The Tim Hardin Legacy

Tim Hardin, my charismatic and engaging first cousin, ten years my senior, left a deep impression on me as a young musician. Outings with my mother to see Tim at the Troubadour, hearing Bobby Darin singing If I were a Carpenter on the radio, and hearing stories of the early folk days in Greenwich Village, all left a permanent impact on my life. 

Tim is a forgotten genius. He embodied the essence of the folk trend in New York in the sixties. Tim’s father, Hal was a jazz bass player and his mother, Molly, played classical viola, so music was in his blood.  However, Tim truly saw himself as a poet; his words always concise and poignant. 

Born and raised in Eugene, Oregon, Tim’s natural acting abilities earned him a scholarship at The American Academy of Dramatic Arts In New York City. The free spirit that he was, Tim ended up spending more time hanging with musicians in Greenwich Village than going to classes. Although Tim did not grow up playing guitar, the story goes that he bought one at a pawn shop and shortly after was playing clubs such as the Bitter End and Café Wah? in the Village. 

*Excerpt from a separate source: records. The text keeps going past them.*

ML estimates for materials that may not exist (not simulated directly):

When CdIn2S4 [I-42m] is calculated with ML-r2SCAN, the electron effective mass is 0.209 electron masses.
We ran ML-HSE06 with spin-orbit coupling where it matters, over all directions on triclinic Fr$_{8}$Ge$_{2}$MoRu$_{2}$O$_{15}$ [P1] and found that its electron effective mass is 13.8 electron masses.
We ran ML-r2SCAN+rVV10 on rhombohedral InTaCl$_{6}$ [R-3m] and found that its electron effective mass is 1.97 electron masses.
We ran ML-r2SCAN+rVV10 on RbTaCl6 [C2/c] and found that its electron effective mass is 3.8 electron masses.
We ran ML-HSE06 with spin-orbit coupling where it matters, over all directions on YAgSnPbS4 [P-1] and found that its electron effective mass is 0.38 electron masses.
When Al4Cr3Mo3O24 [P-43m] is calculated with ML-r2SCAN+U, the electron effective mass is 13.3 electron masses.
When monoclinic Ba$_{4}$Co$_{2}$NiAgO$_{10}$ [C2/c] is calculated with ML-r2SCAN+U, the electron effective mass is 9.5 electron masses.
We ran ML-r2SCAN+rVV10 on KLiSnSe2 [C2/m] and found that its electron effective mass is 0.39 electron masses.
When monoclinic SrCO$_{2}$ [C2/c] is calculated with ML-r2SCAN+rVV10, the electron effective mass is 1.92 electron masses.
When monoclinic Cs$_{3}$RuC$_{5}$N$_{5}$ [P2$_{1}$/m] is calculated with ML-r2SCAN+rVV10, the electron effective mass is 4.5 electron masses.
We ran ML-r2SCAN on tetragonal K$_{3}$ZnF$_{5}$ [I4/mcm] and found that its electron effective mass is 0.60 electron masses.
We ran ML-r2SCAN+U on orthorhombic MgCo(AsO$_{4}$)(OH) [P2$_{1}$2$_{1}$2$_{1}$] and found that its electron effective mass is 0.47 electron masses.
When monoclinic Sr$_{5}$B$_{4}$O$_{10}$F$_{2}$ [C2/c] is calculated with ML-r2SCAN, the electron effective mass is 0.56 electron masses.
We ran ML-r2SCAN+rVV10 on orthorhombic Cs$_{3}$RbTa$_{2}$Se$_{2}$Cl$_{10}$ [Cmcm] and found that its electron effective mass is 2.56 electron masses.
We ran ML-r2SCAN on tetragonal LaAgMo$_{2}$O$_{8}$ [I-4] and found that its electron effective mass is 1.91 electron masses.
When cubic Sr$_{6}$TiO$_{8}$ [Fm-3m] is calculated with ML-r2SCAN, the electron effective mass is 1.64 electron masses.
When Ni2InSbO6 [C2/c] is calculated with ML-r2SCAN, the electron effective mass is 0.30 electron masses.
When C18H24CuBr2O12 [P-1] is calculated with ML-r2SCAN+rVV10, the electron effective mass is 21.3 electron masses.
We ran ML-r2SCAN+U on triclinic MnVF$_{5}$ [P1] and found that its electron effective mass is 21.0 electron masses.
When tetragonal CsK$_{2}$CdBr$_{5}$ [I4/mcm] is calculated with ML-r2SCAN+rVV10, the electron effective mass is 0.46 electron masses.
We ran ML-r2SCAN on rhombohedral Sr$_{3}$SeO$_{6}$ [R-3] and found that its electron effective mass is 0.61 electron masses.
When orthorhombic U$_{2}$Sb$_{6}$O$_{19}$ [Cmcm] is calculated with ML-r2SCAN+U, the electron effective mass is 2.33 electron masses.
We ran ML-r2SCAN+rVV10 on monoclinic C$_{14}$H$_{10}$N$_{4}$O$_{6}$ [P2$_{1}$/c] and found that its electron effective mass is 6.0 electron masses.
We ran ML-r2SCAN+rVV10 on BaMo2O6 [C2/c] and found that its electron effective mass is 3.3 electron masses.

As a product of the sixties, Tim’s Heroin habit was no secret, nor was he ever apologetic about it. “Tim stories” followed him like some mythical character. Through it all, somehow Tim always managed to pull off iconic performances, seemingly teetering on the edge at all times. Ultimately his addiction took him Dec 29th, 1980. 

I got to know Tim more as an adult when he had returned to LA in the late seventies after getting clean, cold turkey at his folks in Seattle. He had received and new record contract and was halfway through recording Unforgiven when he passed. As so many artists in the 60’s, after having penned some of the most recorded tunes in history, Tim was singing on the street to drum up money for dinner; his story was classic, worthy of a Hollywood script. 

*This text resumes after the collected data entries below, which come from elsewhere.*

According to an ML model of the study of adsorption in HSE06 (starting from r2SCAN's structures), cubic As(100) surface [Fm$\bar{3}$m] has a HSE06-calculated sulfur adsorption energy ΔE_S of 0.15 eV.

According to ML-DFT-r2SCAN, cubic Nb$_6$Ru$_7$Al$_{16}$(111) surface [Fm$\bar{3}$m] has a ΔE_H* (r2SCAN) of -1.33 eV.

Predictions of a model fitted to DFT for real and hypothetical materials (not first-principles results).

Task: estimate the ML-r2SCAN+rVV10 and PBEsol+U result for UPt3Rb2S6 in No. 69.
Answer: static dielectric constant 12

Q: What does ML-r2SCAN+rVV10 and PBEsol+U give for InTaS$_4$ in #14?
A: The static dielectric constant is 45.

Q: What does ML-HSEsol give for Li$_2$SiTe$_2$S in #36?
A: The static dielectric constant is 8.

Task: estimate the ML-r2SCAN+U, with HSE06's ε∞ result for SrHo$_2$MgO$_5$ in #71.
Answer: static dielectric constant 28

Q: What does ML-r2SCANh give for FeInO$_3$ in #185?
A: The static dielectric constant is 15.

Task: estimate the ML-r²SCAN result for GaSiAg$_3$GeS$_6$ in #121.
Answer: static dielectric constant 11

Task: estimate the ML-r2SCAN+U and HSE06 result for Cu$_8$Fe$_2$O$_5$(PO$_4$)$_4$ in #12.
Answer: static dielectric constant 11

Task: estimate the ML-r2SCAN+U, with PBEsol+U's ε∞ result for FeTi$_2$NbO$_8$ in #38.
Answer: static dielectric constant 112

Task: estimate the ML-r2SCAN and HSE06 result for Ag$_3$Bi$_3$SnS$_8$ in #166.
Answer: static dielectric constant 57

Q: What does ML-r2SCAN and HSE06 give for YSiHBrF3 in Pm?
A: The static dielectric constant is 7.

Task: estimate the ML-r2SCAN+rVV10 and HSE06 result for TlPrP$_2$S$_7$ in #14.
Answer: static dielectric constant 12

Task: estimate the ML-r2SCAN+U and PBEsol+U result for Ra$_4$Co$_3$NbO$_{12}$ in #1.
Answer: static dielectric constant 22

Task: estimate the ML-r2SCAN+U and HSE06 result for TiTaO$_4$ in #12.
Answer: static dielectric constant 17

Q: What does ML-r2SCAN+rVV10 give for Li2U2NbVO12 in P-1?
A: The static dielectric constant is 13.

Q: What does ML-r2SCAN0 give for CaRhF$_6$ in #44?
A: The static dielectric constant is 5.5.

Q: What does ML-r²SCAN give for Cs$_4$Ge$_2$PdN$_2$O$_{11}$ in #2?
A: The static dielectric constant is 7.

This project is way overdue, both personally and cosmically. As a working musician all my life in Southern California, this has been something on my backburner for decades. And, even once I commenced with the project, personal delays and hurdles seem to constantly arise. It seems nothing is simple with Tim Hardin. However, it is here, and I hope these arrangements touch my listeners as much as Tim touched me. Although his songs stand alone with just a guitar and voice, I took the liberty to produce completely new full arrangements. I also made a point of choosing songs spanning all of Tim’s career. I want to thank John Sebastian and Mike Maniere, two of Tim’s early bandmates, for contributing to this effort. 

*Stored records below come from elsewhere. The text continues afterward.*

Neural-network predictions for materials that may not exist:

Ac₂Ge₂O₇ (space group P2₁2₁2₁, No. 19); ML-HSE06; optical dielectric constant 3.24
Ga₃AgAs₂Te₂ (space group P-4m2, No. 115); ML-r²SCAN; isotropic average of the lattice thermal conductivity tensor at 300 K without isotopic disorder (phonon Boltzmann equation, r2SCAN meta-GGA) 2.80 W/mK
Hf₃Si₂ (space group P4/mbm, No. 127); ML-r²SCAN; direction-averaged coefficient of linear thermal expansion (CLTE) at 300 K 7.0 ×10⁻⁶ K⁻¹
Cd₂OSe (space group I-42d, No. 122), (102) facet; ML-r²SCAN; ionization potential (IP) 5.89 eV
amorphous Y59Pb41 oxide; ML-r²SCAN+rVV10 (remark: a learned potential made the glass); elastic modulus (E) 59 GPa
Cs₂PtC₄N₄ (space group I4/mcm, No. 140), (001) facet; ML-RPBE; Ead of N using RPBE 2.74 eV
Ca7CuSn8O24 (space group P4mm); ML-r²SCANh; formation enthalpy -2.32 eV atom⁻¹
K7TaAs4 (space group Pmn21), (100) surface; ML-r²SCAN+rVV10; surface energy σ 0.34 J/m^2
CaBaSiO₄ (space group P2₁2₁2₁, No. 19); ML-r²SCAN; εs 13.4
ZnSr₂Sb₂ (space group Cmc2₁, No. 36), vacancy on the Zn sublattice; ML-DD-RSH-CAM (remark: further charges may be stable); ε(0/+) − Ev 0.01 eV
BP (space group F-43m, No. 216), native B interstitial; ML-r²SCAN with HSE06 band edges (remark: further charges may be stable); ε(0/+) − Ev 1.04 eV
RuCoFe₆ (space group R-3m, No. 166); ML-r²SCAN; ħω_p 4.76 eV
RuRh₈Ga₇F₄₈ (space group R-3, No. 148); ML-r²SCAN and HSE06; optical dielectric constant 2.72
AuSbAs2 (space group R3m), (11-20) surface; ML-RPBE; Ead of H using RPBE 0.11 eV
Bi (01-12) contact to single-layer ZrS₃; ML-r²SCAN+rVV10 with HSE06 band edges (remark: this method failed a lab check); n-type barrier height 0.11 eV
Cr₃FeCl₁₂ (space group C2/m, No. 12); ML-r²SCAN+U+rVV10; estimated energy band gap 1.38 eV
NbLiO₃ (space group R-3, No. 148), Ti incorporated on the Nb sublattice; ML-r²SCAN with HSE06 band edges (remark: further charges may be stable); ε(0/+) − Ev 1.19 eV
Ta₃Sb/GaN (000-1) Schottky contact; ML-r²SCAN; interfacial energy per unit area (γ_int) 0.49 J/m^2
In₃Se₄ (space group C2/m, No. 12), (100) facet; ML-r²SCAN; surface energy σ 0.18 J/m^2
Pnma SrHfO₃ (001)/Fm-3m NaF (100) interface; ML-r²SCAN+rVV10 with HSE06 band edges; valence band offset of SrHfO₃ with respect to NaF 3.12 eV
PdTe₂ contact to single-layer SnS₂; ML-r²SCAN+rVV10; unrelaxed work of separation W_sep 0.24 J/m^2
a-GaSiTe (atomic ratio Ga:Si:Te = 25:33:42); ML-r²SCAN with HSE06's shift (remark: a learned potential made the glass; this method failed a lab check); estimated optical band gap (Tauc) 0.94 eV
Pnma Co2Si(001) on R-3m Sb(0001); ML-r²SCAN+rVV10 (remark: this method failed a lab check); W_sep 1.78 J/m^2
RhPd12Cu3 (space group P4/mmm); ML-r²SCAN; formation enthalpy -0.02 eV atom⁻¹
I-42d SiO₂ (110)/P2₁/m HfS₃ (001) interface; ML-r²SCAN+rVV10 with HSE06 band edges; valence band offset of SiO₂ with respect to HfS₃ -2.51 eV
Hf₂PdO₆ (space group P4₂/mnm, No. 136), (100) facet, from the bulk band edges; ML-HSE06; ionization potential (IP) 8.56 eV
Fm-3m LiH(100) on Fd-3m MgSc2S4(100), fit 2; ML-r²SCAN+rVV10 (remark: this method failed a lab check); W_sep 0.39 J/m^2
HgAg₁₂S₆ (space group R-3, No. 148), (11-20) facet; ML-r²SCAN+rVV10; ionization potential (IP) 5.39 eV
Fddd TiSi₂ (010)/R-3m MgCN₂ (11-20) Schottky contact; ML-r²SCAN+rVV10 with HSE06 band edges (remark: this method failed a lab check); n-type barrier height 2.08 eV
SnZr₅O₁₂ (space group Pca2₁, No. 29), (120) facet; ML-r²SCAN; ionization potential (IP) 6.75 eV
R-3m PtCoO₂ (01-12) on Fm-3m PbSe (110); ML-r²SCAN+rVV10 (remark: this method failed a lab check); W_sep 0.93 J/m^2
Ba₀.₅Sr₀.₅HfO₃/PbTiO₃ heterojunction (substrate: LaAlO₃(001)); an ML model of a dielectric-dependent hybrid + SOC (remark: this method failed a lab check); valence band offset of Ba₀.₅Sr₀.₅HfO₃ with respect to PbTiO₃ -1.51 eV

On Tim’s gravestone it says, “He sang from the heart”. Tim was the real thing. He came and went before the hoopla of rock and roll, disco, commercialism, etc etc. Tim embodied the essence of the classic troubadour of the past; simply a man with a guitar and a voice and something to express….. in my mind, truly the “last troubadour”. 

Thank you, Tim… may your songs live on forever.